Today I completed the second of three poems I'm required to submit as part of the assessed work for my creative writing course at the ANU. We're asked to submit a free-verse poem and two others with more traditional, formal structures such as a vilanelle or sonnet. I finished and submitted the first, my vilanelle, this morning.  It's called Custodians, and this is how it starts:

Tomorrow is not ours to lose but keep, 
To hold, protect, and save from foolish men
So no dark days may make our children weep.

We shall see what they think.

Dylan Thomas
Source: University of Buffalo
And here - because one can - is the most famous vilanelle ever written. Thank you Dylan Thomas. The rest of us know how high we need to aim.

Do not go gentle into that good night

Do not go gentle into that good night,
Old age should burn and rave at close of day;
Rage, rage against the dying of the light.

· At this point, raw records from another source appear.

# Predictions of a model fitted to DFT

| compound | space group | case | method | remark | result |
|---|---|---|---|---|---|
| P-62m TaN(10-10) on C2/c Al2Ge2O7(100) | - | - | ML-r²SCAN+rVV10 with HSE06 band edges | this method failed a lab check | electron barrier 1.48 eV |
| Fe2V3As6O24Te | P1, triclinic | - | ML-HSE | - | predicted band gap 1.91 eV |
| 1L MoS2–Ti0.6Sc0.4O1.8 interface | - | - | ML-r²SCAN with hybrid band edges | a learned potential made the glass; this method failed a lab check | electron barrier 1.09 eV |
| C14H24O2 | P2_1, monoclinic | (110) face | ML-r²SCAN | - | ionization potential 5.50 eV |
| MoO3 (molybdic oxide) | P2_1/c, monoclinic | Nb_Mo | an ML model of the study of a defect (r²SCAN, against HSE06's band edges) | further charges may be stable | defect's formation energy in mid-gap, under the growth that favours it 2.00 eV |
| fcc palladium | - | Rh in dilute solid solution | ML-r²SCAN | - | heat of solution from its element 0.22 eV |
| amorphous W23Ge23As7Te47 | - | - | ML-r²SCAN | a learned potential made the glass | static dielectric constant 20.2 |
| KNaGa2Te3 | P2/m, monoclinic | (131) face | ML-r²SCAN+rVV10 | - | ionization potential 4.52 eV |
| VPtBiO6 | P4_2nm, tetragonal | - | ML-r²SCAN | without LO-TO splitting | highest zone-center phonon 743 cm-1 |
| Rb3Y2Zr6Ag3S18 | P21 | neutral S vacancy, S-rich | ML-r²SCAN+rVV10 | - | formation energy 2.69 eV |
| amorphous 49.5Y2O3·44.7Al2O3·5.8HfO2 | - | - | ML-r²SCAN | a learned potential made the glass | static dielectric constant 14.2 |
| 1L MoTe2–Al2Ca2O5 interface | - | - | ML-r²SCAN with hybrid band edges | a learned potential made the glass; this method failed a lab check | electron barrier 2.67 eV |
| Mg2HfMoO6 | P21/c | - | ML-r²SCAN+U | - | electron effective mass 3.1 m_e |
| Rb3CdB5O10 | P21/c | - | ML-r²SCAN | - | bulk modulus 35.5 GPa |
| YLi3P2 | C2/m | - | ML-r²SCAN | - | formation energy -1.13 eV/atom |
| FeCoTe3 | C2/m, monoclinic | - | ML-r²SCAN | without LO-TO splitting | highest zone-center phonon 240 cm-1 |
| amorphous Ta46Si30Y24 oxynitride with 29% N | - | - | an ML model of a learned potential | - | density 5.97 g/cm³ |
| LiGd6Al3Se14 | P3, trigonal | (0001) face | ML-r²SCAN+rVV10 | - | surface energy 0.68 J/m2 |
| bilayer CdTe | - | - | ML-r²SCAN+rVV10 | this method failed a lab check | work of separation 0.273 J/m² |
| interface of AlxGa1−xP (x = 0.25) with InxAl1−xAs (x = 0.3125), coherently strained to (001)-oriented GaAs | - | - | ML-HSE06 + SOC | this method failed a lab check | hole barrier from the first layer into the second -0.19 eV |
| AlFe4 | Fmmm, orthorhombic | (115) face | ML-r²SCAN | - | work function 4.70 eV |
| amorphous 20.8Nb2O5·37.6TiO2·13.4Al2O3·28.2HfO2 | - | - | ML-r²SCAN+rVV10 | a learned potential made the glass | density 5.23 g/cm³ |
| interface of AlAs1−xPx (x = 0.5) with In0.125Al0.125Ga0.75P, coherently strained to (001)-oriented AlP | - | - | ML-HSE06 + SOC | this method failed a lab check | electron barrier from the first layer into the second 0.45 eV |
| Pd8Si | I4/mmm, tetragonal | - | ML-r²SCAN | - | bulk modulus 189 GPa |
trigonal Ba6RhPd in P-31c; ML-DFT-r2SCAN; ε_2^inter(2 eV): 10
monoclinic C16H14BrNO in P21; ML-r2SCAN+rVV10 shifted to the HSE06 gap; RI (long-wavelength limit): 1.8
RhSeF in P3m1; ML-r2SCAN+rVV10 and r2SCAN; averaged LO-phonon energy E_LO: 36 meV
AgGaTe2 in Pna21; ML-r2SCAN+rVV10 shifted to the HSE06 gap; refractive index n_c at 589 nm: 3.6
B22H26I2N2O2 in P-1; ML-r2SCAN+rVV10; C33: 20 GPa
MnFe4Si3 in Cmmm; ML-DFT-r2SCAN; resistivity–mean free path product along the best axis: 17 ×10⁻¹⁶ Ω m²
cubic Zr3V2N in P4132, neutral vanadium-site vacancy, vanadium chemical potential at its upper limit; ML-DFT-r2SCAN; unrelaxed E_form: 2.1 eV
triclinic La4Rh2Pd in P-1; ML-DFT-r2SCAN; total density of states (TDOS) at E_F: 0.7 per eV per atom
tetragonal MoPtCrRh in P4mm; ML-DFT-r2SCAN; cohesive energy E_c: 5.3 eV/atom
monoclinic Ag2MgSiSe3Te in Cm, Se-site vacancy, in the growth limit that most favours this defect; ML-r2SCAN with HSE06 band edges (remark: further charges may be stable); defect formation energy at the valence band maximum (q = -1): 2.9 eV
monoclinic RhTa4Zn in C2/m; ML-DFT-r2SCAN; maximum plasma frequency: 4.8 eV
cubic ZnZrP2 in Fm-3m; ML-DFT-r2SCAN; total density of states (TDOS) at E_F: 0.24 per eV per atom
Fr3Y2AuSb2 in R-3m; ML-r2SCAN+rVV10; average volume per atom: 40 Å3/atom
Ga2TeS4 in I4/m, at 300 K; ML-r2SCAN+rVV10; ρc_v: 1.6 MJ/(m³ K)
monoclinic Na3V3O8 in C2/m; ML-r2SCAN+U; magnetic energy difference ΔE = E_other − E_FM (lowest-energy other order): -3 meV per magnetic atom
orthorhombic H5C8N9 in Imm2, temperature: 300 K; ML-DFT-r2SCAN; ρc_v: 1.7 MJ/(m³ K)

Q: What does ML-r2SCAN + spin-orbit coupling give for monoclinic GaNbWO6 (P2_1, No. 4)?
A: The valence-band spin splitting is 5.03 meV.

Task: estimate the ML-r2SCAN + spin-orbit coupling result for Ca2Ga2Sn2O9 (Pbcn).
Answer: valence-band spin splitting 0.00 meV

Though wise men at their end know dark is right,
Because their words had forked no lightning they
Do not go gentle into that good night.

Good men, the last wave by, crying how bright
Their frail deeds might have danced in a green bay,
Rage, rage against the dying of the light.

Wild men who caught and sang the sun in flight,
And learn, too late, they grieved it on its way,
Do not go gentle into that good night.

Grave men, near death, who see with blinding sight
Blind eyes could blaze like meteors and be gay,
Rage, rage against the dying of the light.

And you, my father, there on the sad height,
Curse, bless, me now with your fierce tears, I pray.
Do not go gentle into that good night.
Rage, rage against the dying of the light.